Cache implementation with warmup

You have probably already heard about the service mesh concept and one of its leading implementations, Istio. In the 3scale engineering team at Red Hat, we are working on a component to extend the functionality of Istio (and Red Hat’s distribution, Maistra) by integrating some API Management features via the 3scale platform. In this article, I'll describe this work and some of the decisions made along the way.

3scale provides a range of authentication patterns, access control, and rate limiting features and analytics. The 3scale Istio adapter provides a way for new and existing 3cale users to quickly integrate services running in Istio with this functionality.
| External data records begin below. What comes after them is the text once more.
Simulation summary

monoclinic ordered MgMo0.5W0.5Se4 (C2) / SCAN+rVV10 (remark: doubtful: the cell and its end members may not have kept one structure) / energy of mixing from MgWSe4 and MgMoSe4 in the C2/c structure -0.048 meV/atom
Calculated properties

At the HSE06 hybrid DFT level, Pb3Zn3S2Se4 (P3m1) shows a mean atomic volume of 28.9 A^3/atom.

- TlCuTiS3 in P21/m: r2SCAN (remark: doubtful) direction-averaged hole mass m$_h$ (harmonic mean) 1.019 m_0
- ordered Al$_{0.25}$In$_{0.75}$S in C2/m, #12, Cm ordering, 50% unlike pairs: PBEsol direction-averaged hole mass m$_h$ (harmonic mean) 0.411 m_0, energy relative to the Pm ordering -14.48 meV atom⁻¹
- C$_{12}$H$_{14}$N$_4$O$_6$Zn in P$\bar{1}$, #2, pressurized to 1 GPa: SG4 (remark: doubtful) direction-averaged hole mass m$_h$ (harmonic mean) 2.614 m_0
- alpha-oxygen (O), pressurized to 3 GPa: LDA (remark: doubtful) direction-averaged hole mass m$_h$ (harmonic mean) 3.586 m_0
- ordered ZnS$_{0.25}$Te$_{0.75}$ in P3m1, #156: r2SCAN direction-averaged hole mass m$_h$ (harmonic mean) 0.289 m_0
- 1T-PtS$_2$, +4.5% shear, axes [11$\bar{2}$0] and [0001]: rVV10 (remark: doubtful: the gap is so narrow that the bands may be inverted) direction-averaged hole mass m$_h$ (harmonic mean) 0.710 m_0
- Ruddlesden–Popper Ta$_2$SrK$_2$O$_7$: PBEsol direction-averaged hole mass m$_h$ (harmonic mean) 1.849 m_0
- C$_{32}$H$_{30}$O$_8$S$_2$ in P$\bar{1}$, #2, pressurized to 2 GPa: HISS (remark: doubtful) direction-averaged hole mass m$_h$ (harmonic mean) 6.728 m_0
- Mg$_2$Pb$_3$Se$_2$Te$_3$ in Immm, #71: PBEsol direction-averaged hole mass m$_h$ (harmonic mean) 0.287 m_0
- Al$_2$GaIn$_3$Sb$_5$P in Cm, #8, lattice fixed to that of In$_3$GaAl$_2$As$_5$P: r2SCAN direction-averaged hole mass m$_h$ (harmonic mean) 0.191 m_0, 50th-percentile optical transition energy 4.212 eV
- C$_6$H$_3$F$_3$ in C2/c, #15, pressurized to 4.5 GPa: HSE12 (remark: doubtful) direction-averaged hole mass m$_h$ (harmonic mean) 2.968 m_0
- ZrTeSe4 in C2/m: r2SCAN+D3(BJ) direction-averaged hole mass m$_h$ (harmonic mean) 0.178 m_0, shear modulus (VRH average) 21.40 GPa, VRH-averaged elastic modulus E 52.42 GPa, VRH Poisson's ratio 0.225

Istio provides a mechanism to build a custom back end, which gets called by the Mixer component to make decisions about, or act on, traffic flowing through the mesh. These custom back ends are known as “adapters” and take the form of a gRPC server, typically written in Go, leveraging the code generation utilities and integration testing framework provided by Istio.

End users create some custom resources within their Kubernetes or Red Hat OpenShift cluster, which informs Istio that requests to specific services should be managed and authorized by 3scale.

As traffic flows through the mesh, services marked for API management will have their requests forwarded to the 3scale Istio adapter, which in turn calls out to 3scale (SaaS or on-premises), to determine if the request should be accepted or rejected.

Increasing performance

As you can see, this introduces the risk for our adapter to become a bottleneck for traffic within the service mesh. We are adding an extra network hop between the adapter and 3scale, and potentially a relatively large amount of latency, depending on where 3scale is deployed.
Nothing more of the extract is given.